Sunday, September 24, 2000
By Rachel Smolkin, Post-Gazette National Bureau
WASHINGTON -- Neither Pat Buchanan, running for president as a Reform Party candidate, nor Ralph Nader, the Green Party's candidate, has made education the major issue that Republican George W. Bush and Democrat Al Gore have. But they both have staked out positions.
Education
Buchanan favors abolishing the U.S. Department of Education, promoting vouchers for private and religious schools, and passing a constitutional amendment that permits prayer in public schools.
Nader calls for repairing schools, improving teacher quality and salaries, ensuring school safety, and providing more funding to inner-city schools, although he hasn't offered detailed plans.

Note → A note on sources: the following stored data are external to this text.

* Ca6ZnMnO8 [P4/mmm], (100) surface: r2SCAN+U (remark: perhaps lowered by a distortion) surface formation energy 0.73 J m-2
* Ag₂CdSnTe₂Se₂ [Fmm2]: r2SCAN+rVV10 atomic volume 30.3 Å^3/atom
* wurtz-stannite Cu₂FeSiSe₄: time-dependent r2SCAN TDDFT principal electron energy-loss peak position 18.0 eV
* SrBON [P21/c], (012) surface: r²SCAN surface formation energy 0.83 J m-2
* Mg₃CdS₄ [Pmn2₁], temperature: 300: Boltzmann equation in r2SCAN average κL at room temperature (BTE, r2SCAN) 8.90 W/(m·K), κ_lat along the lowest-conductivity axis (T = 300 K, BTE, r²SCAN) 7.93 W/(m·K), highest-to-lowest directional ratio of lattice thermal conductivity κl at room temperature obtained by solving the BTE with r2SCAN force constants 1.19, mean relative phonon linewidth at room temperature (r2SCAN) 1.0 %, r2SCAN coherence fraction κC/(κP + κC) at room temperature 2.15 %
* Ca4Al6O12S [I-43m]: r2SCAN+rVV10 magnetic moment per atom 0.00 Bohr magnetons per atom
* ZnAl₁₀O₁₆ [R3m]: r2SCAN with independent particles and HSE06's gap, at long wavelengths zero-frequency birefringence at the independent-particle level 0.010, static refractive index in the independent-particle approximation 1.70
* AgCu₂SbTe₄ [I-4]: HSEsol calculated band-gap energy 0.00 eV
* GaZr₃N₂ [P6₃/mmc]: r²SCAN electrical resistivity due to phonon scattering at room temperature in the direction of highest conductivity (r²SCAN plus any spin-orbit coupling correction) 66.98 μΩ cm
* MnRh₄Zn₃ [Pmmm]: r2SCAN, by a search for non-collinear orders M_tot (noncollinear) 4.02 μB per formula unit
* MgSb₄Se₇ [C2/m]: r2SCAN+rVV10 formation enthalpy -0.47 eV atom⁻¹
* olivine-type Ca₂GeO₄: Boltzmann equation in r2SCAN coherence fraction κC/(κP + κC) at room temperature from r2SCAN BTE calculations 5.51 %, highest-to-lowest directional ratio of lattice thermal conductivity κl at room temperature obtained by solving the BTE with r2SCAN force constants 1.52, κ_lat along the lowest-conductivity axis (T = 300 K, BTE, r²SCAN) 5.31 W/(m·K), mean phonon Γ/ω at room temperature (r2SCAN BTE) 1.57 %, r²SCAN-calculated mean κph at room temperature 7.09 W/(m·K) [expt.: Ca2GeO4 (cunyite, Pnma): thermal conductivity 0.03 W/(cm K) (298 K, Cr4+-doped laser crystal)]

Buchanan decries "Washington bureaucrats" and wants to give parents more control over education. He pledges to end "leftist schemes," such as the school-to-work programs and the Goals 2000: Educate America Act, which supports states and communities in raising academic standards.

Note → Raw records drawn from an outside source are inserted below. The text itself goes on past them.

Computed values

Crystal & Space group & Case & Method & Remark & Result & observed \\
\hline
MgCdGe2P4 & #82 & (0 0 1) facet & DFT-r2SCAN & may be polar & surface energy 0.93 J/m2 & - \\
double perovskite La2MgTiO6 & - & (0 1 0) facet & DFT-r2SCAN & - & surface energy 1.26 J/m2 & - \\
MgAl2Te4 & I-4 & - & r²SCAN+rVV10 & - & computed band gap 2.57 eV & - \\
AcBi3S6 & #11 & - & r²SCAN+rVV10 & - & energy of formation -0.99 eV/atom & - \\
PrMn2Si2B & #123 & - & DFT-r2SCAN & - & shear modulus 88.5 GPa; Young's modulus 212 GPa & - \\
Cs2PdAs2 & #63 & temperature: 300 & Boltzmann equation in r²SCAN+rVV10 & - & mean lattice thermal conductivity at 300 K by the Boltzmann equation in r2SCAN 0.70 W/(m K); lattice thermal conductivity in its worst direction at 300 K by the Boltzmann equation in r2SCAN 0.47 W/(m K); ratio of the best direction's lattice thermal conductivity to the worst's at 300 K by the Boltzmann equation in r2SCAN 2.12; mean width of the phonons, as a share of their frequency, at 300 K by the Boltzmann equation in r2SCAN 3.10 %; share of the lattice thermal conductivity that is tunnelling between modes at 300 K by the Boltzmann equation in r2SCAN 11.00 % & - \\
Cu3Mn3O8 & #96 & - & r²SCAN+U & - & largest atomic moment 2.83 μB; magnetisation 0.65 T; lead of parallel spins over the best other order -23 meV per magnetic atom & - \\
BaBAsO5 & P3121 & - & diffusion Monte Carlo on cohesion (with LDA's fixed nodes, against r²SCAN) & - & correction by diffusion Monte Carlo to the cohesive energy -0.02 eV per atom & - \\
ScAlO3 & Pm-3m & - & DFT-HSE06 & - & volume 9.3 Å³/atom & ScAlO3 (Pnma): volume 9.30 Å³/atom (283 K, diffraction) \\
Y3Ni3Ga8 & Cm & - & DFT-PBEsol & - & density 7.06 g/cm³; states at Fermi level 0.47 per eV per atom & - \\
beta-Y2Si2O7 & - & - & diffusion Monte Carlo on cohesion (with LDA's fixed nodes, against r²SCAN) & - & correction by diffusion Monte Carlo to the cohesive energy 0.08 eV per atom & - \\
BaMn2Ru4O11 & C2/c & - & DFT-r2SCAN & - & net moment 0.11 μB/atom & - \\
chervetite (Pb2V2O7) & - & - & r²SCAN+U+rVV10 & - & density 6.49 g/cm³; energy above competing phases -20 meV/atom & density 6.49 g/cm³ (chervetite) \\
InTi4N3 & #194 & (10-12) facet & DFT-r2SCAN & - & work function 3.28 eV & - \\
CsCl-type FeCo & - & - & r²SCAN, for its lowest face & - & surface energy 2.67 J/m²; work function 4.92 eV & - \\
6H-A phase of Ba3NiSb2O9 & - & - & DFT-r2SCAN & - & bulk modulus 117 GPa & - \\
BaSe2S & #113 & - & derived from diffusion Monte Carlo on cohesion (with LDA's fixed nodes) and from the RPA on formation and cohesion (on r²SCAN's orbitals) & - & shortfall of the RPA's cohesive energy 0.17 eV per atom & - \\
K3AsSe3 & #198 & - & r²SCAN+rVV10 & - & energy of formation -1.07 eV/atom & - \\
UTaC2 & #166 & - & DFT-r2SCAN & - & shear strain at the peak stress 22 %; ideal shear strength of the (001) planes along a 27.3 GPa & - \\
TiCoSi & #189 & - & PBEsol+DMFT at 600 K with a fixed double counting, paramagnetic & - & paramagnet's gap by DMFT 0.0 eV; mass enhancement by DMFT 1.33; electronic heat capacity coefficient γ by DMFT, per formula unit 7.8 mJ/(mol K²); largest instantaneous local moment along one axis by DMFT 1.61 μB; paramagnet's largest lasting local moment along one axis by DMFT 0.20 μB & - \\
BaZnO2 & #152 & - & DFT-r2SCAN & - & net moment 0.00 μB/atom & - \\
MgCdSi2P4 & #82 & (1 1 0) facet & DFT-r2SCAN & - & surface energy 0.86 J/m2 & - \\
Ba2V3O8(OH) & P21/m & - & r²SCAN+U & - & largest atomic moment 1.52 μB; magnetisation 0.00 T; lead of parallel spins over the best other order -10.4 meV per magnetic atom & - \\
cubic Li3Bi & #225 & - & HSEsol & - & computed least direct gap 1.74 eV; computed band gap with spin-orbit coupling 0.22 eV; density 5.24 g/cm³; energy above competing phases -78 meV/atom & band gap 0.7 eV (thermal gap), density 5.03 g/cm³ (cubic, X-ray) \\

Former President George Bush, father of the GOP candidate, initially pushed for the legislation, which was later signed into law by President Clinton.
Buchanan also pledges more support for parents who home-school their children, supports tax-free education savings accounts, opposes national testing and standards, and would end what he describes as "politically correct" programs.

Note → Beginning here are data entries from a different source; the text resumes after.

Computed values

When AlGa2NAs2 (Imm2) is calculated with PET-OMat-S (machine-learned potential), the shear modulus (Hill average) is 49.70 GPa, the Young's modulus (Hill average) is 124.5 GPa, the Poisson's ratio (Hill average) is 0.252, the Vickers hardness (empirical estimate) is 7.505 GPa, the longitudinal speed of sound in a polycrystal is 5.538 km/s and the transverse speed of sound in a polycrystal is 3.188 km/s.
When β-gallium(II) sulfide (P63/mmc) is calculated with LDA, the shear modulus (Hill average) is 23.87 GPa, the Young's modulus (Hill average) is 59.12 GPa, the energy relative to the R-3m structure is -5.76 meV/atom and the Poisson's ratio (Hill average) is 0.238.
When C5SiN8 (R-3m) is calculated with MACE-MPA-0+D3(BJ) (machine-learned potential), the shear modulus (Hill average) is 149.5 GPa, the Young's modulus (Hill average) is 385.8 GPa, the elastic constant C11 is 662.1 GPa, the elastic constant C12 is 379.9 GPa, the elastic constant C13 is 67.51 GPa and the elastic constant C33 is 518.2 GPa.
We ran PBEsol on TeMoO6 (P4mm) and found that its shear modulus (Hill average) is 109.8 GPa, its Young's modulus (Hill average) is 273.9 GPa, its elastic constant C11 is 347.3 GPa, its elastic constant C12 is 203.2 GPa, its elastic constant C13 is 42.87 GPa and its elastic constant C33 is 369.4 GPa.
We ran MACE-MPA-0 (machine-learned potential) on PbSi2C3 (P3m1) and found that its shear modulus (Hill average) is 89.32 GPa, its Young's modulus (Hill average) is 232.1 GPa, its elastic constant C11 is 322.2 GPa, its elastic constant C12 is 90.84 GPa, its elastic constant C13 is 133.7 GPa and its elastic constant C33 is 393.5 GPa.
When CoCu (C2/m) (C2/m order) is calculated with PET-OMat-S (machine-learned potential), the shear modulus (Hill average) is 68.09 GPa, the Young's modulus (Hill average) is 179.8 GPa, the highest zone-centre vibration of the computed cell is 272.7 cm⁻¹, the energy relative to the Cm order is -0.015 meV/atom, the Poisson's ratio (Hill average) is 0.320 and the longitudinal speed of sound in a polycrystal is 5.358 km/s.
We ran PBEsol on Ti2WHfO8 (Cmmm) (remark: doubtful) and found that its shear modulus (Hill average) is 98.99 GPa, its Young's modulus (Hill average) is 259.3 GPa, its Poisson's ratio (Hill average) is 0.310, its longitudinal speed of sound in a polycrystal is 7.009 km/s, its transverse speed of sound in a polycrystal is 3.680 km/s and its elastic Debye temperature is 549.4 K.
When ordered ZnS0.25Se0.5Te0.25 (Aem2) is calculated with PET-OMat-S (machine-learned potential), the shear modulus (Hill average) is 26.75 GPa, the Young's modulus (Hill average) is 68.86 GPa, the highest zone-centre vibration of the computed cell is 271.3 cm⁻¹ and the energy relative to the I-4 order is 1.107 meV/atom.
When ordered ZnSn0.5Ge0.5O3 (R3) is calculated with rigid-ion Morse (force field), the shear modulus (Hill average) is 108.8 GPa, the Young's modulus (Hill average) is 278.4 GPa, the elastic constant C11 is 362.1 GPa, the elastic constant C12 is 133.1 GPa, the elastic constant C13 is 133.6 GPa and the elastic constant C33 is 363.9 GPa.
When ordered Ga0.5In0.5N (R-3m) is calculated with PBE, the shear modulus (Hill average) is 56.64 GPa, the Young's modulus (Hill average) is 153.7 GPa, the elastic constant C11 is 272.3 GPa, the elastic constant C12 is 178.4 GPa and the elastic constant C13 is 80.96 GPa.
We ran PET-OMat-S (machine-learned potential) on FePt3B4 (Pm) and found that its shear modulus (Hill average) is 52.35 GPa and its Young's modulus (Hill average) is 146.5 GPa.
When Sn2GeS3 (P-3m1) is calculated with PBEsol, the shear modulus (Hill average) is 38.28 GPa, the Young's modulus (Hill average) is 95.89 GPa, the elastic constant C11 is 112.2 GPa, the elastic constant C12 is 30.34 GPa, the elastic constant C13 is 49.68 GPa and the elastic constant C33 is 97.01 GPa.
HSE06 predicts that monoclinic UKCs2Se4 (P2/m, no. 10) has a theoretical min. direct gap of 1.80 eV. HSE06 gives triclinic C10H20I8S4 (P-1, no. 2) a theoretical min. direct gap of 2.84 eV, a theoretical Eg (with SOC) of 2.59 eV and a theoretical lowest direct energy gap with spin–orbit effects of 2.64 eV. Experiment gives KF (Fm-3m) a band gap of 10.7 eV (rocksalt) and a band gap of 10.9 eV. HSE06 predicts that cubic KF (Fm-3m, no. 225) has a theoretical min. direct gap of 8.26 eV and a theoretical Eg (with SOC) of 8.24 eV. HSE06 gives monoclinic Ag5KF6 (C2/m, no. 12) a theoretical min. direct gap of 2.01 eV and a theoretical Eg (with SOC) of 1.97 eV. r2SCAN+rVV10 predicts that orthorhombic BPSe4 (I222, no. 23) has a theoretical min. direct gap of 1.20 eV. HSE06 predicts that orthorhombic Mg2CuLaS4 (Cmcm, no. 63) has a theoretical min. direct gap of 2.47 eV and a theoretical Eg (with SOC) of 2.03 eV. r2SCAN+rVV10 gives rhombohedral IrTe6Cl3 (R-3c, no. 167) a theoretical min. direct gap of 1.58 eV and a theoretical Eg (with SOC) of 0.93 eV. HSE06 predicts that Ag2HgGeSeS3 (Cm) has a theoretical min. direct gap of 1.04 eV, a theoretical Eg (with SOC) of 1.03 eV and a theoretical lowest direct energy gap with spin–orbit effects of 1.03 eV. HSE06 predicts that rhombohedral ErLi2CsI6 (R-3, no. 148) (remark: 4f levels left out) has a theoretical min. direct gap of 4.59 eV, a theoretical Eg (with SOC) of 4.03 eV and a theoretical lowest direct energy gap with spin–orbit effects of 4.20 eV. HSE06 gives KVTeO6 (P-31c) a theoretical min. direct gap of 3.19 eV, a theoretical Eg (with SOC) of 3.02 eV and a theoretical lowest direct energy gap with spin–orbit effects of 3.18 eV. HSE06 predicts that tetragonal TaRhSr2O6 (I4/m, no. 87) has a theoretical min. direct gap of 3.05 eV, a theoretical Eg (with SOC) of 2.99 eV and a theoretical lowest direct energy gap with spin–orbit effects of 3.00 eV. HSE06 gives triclinic C12H17ClO3 (P-1, no. 2) a theoretical min. direct gap of 5.24 eV and a theoretical Eg (with SOC) of 5.23 eV.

[DFT-r2SCAN] CuPdSe4 [C2/m]: D_calc = 6.89 g/cm³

First-principles data

V2CrPd (P4/mmm) was studied in DFT-r2SCAN, where its density of electronic states at εF equals 0.93 per eV per atom.
MnNiIr2 (I-4m2) was studied in DFT-r2SCAN, where its density of electronic states at εF equals 1.08 per eV per atom.
Within r²SCAN+rVV10, CaHfSb2 (R3m) is found to have a density of electronic states at εF of 0.23 per eV per atom.
Ca3IrCu (Pmmn, No. 59) was studied in DFT-r2SCAN, where its density of electronic states at εF equals 0.32 per eV per atom.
RbMnF4 [P2_1/c, no. 14] | r2SCAN+U | effective mass of electrons 8.60 mₑ
Nd3Co13B2 [P6/mmm, no. 191] | r²SCAN | ΔHf -0.08 eV per atom
MgPd2Cu [I4/mmm, no. 139] | r²SCAN (remark: metallic, and in good metals electrons carry most of the heat) | bulk-to-shear modulus ratio 2.76 | longitudinal speed of sound 4.80 km s⁻¹ | shear-wave speed cs 2.37 km s⁻¹ | vm 2.66 km s⁻¹ | characteristic Debye temperature Θ 328 K | amorphous limit of the lattice thermal conductivity 0.91 W/m-K
Ca3Al4Si2 [C2/m] | r²SCAN | main component Vzz of the EFG tensor at Si -0.39 ×10²¹ V/m² | (Vxx − Vyy)/Vzz at the Si site 0.63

He vows to reject "multicultural curricula that denigrate our history and teach our children to identify themselves as hyphenated Americans rather than as citizens of one nation under God."
Nader's education agenda endorses a civics curriculum. He believes that children should learn about history, reading, writing and math in terms of the world around them, "starting with their own community's history and their own community's problems and challenges."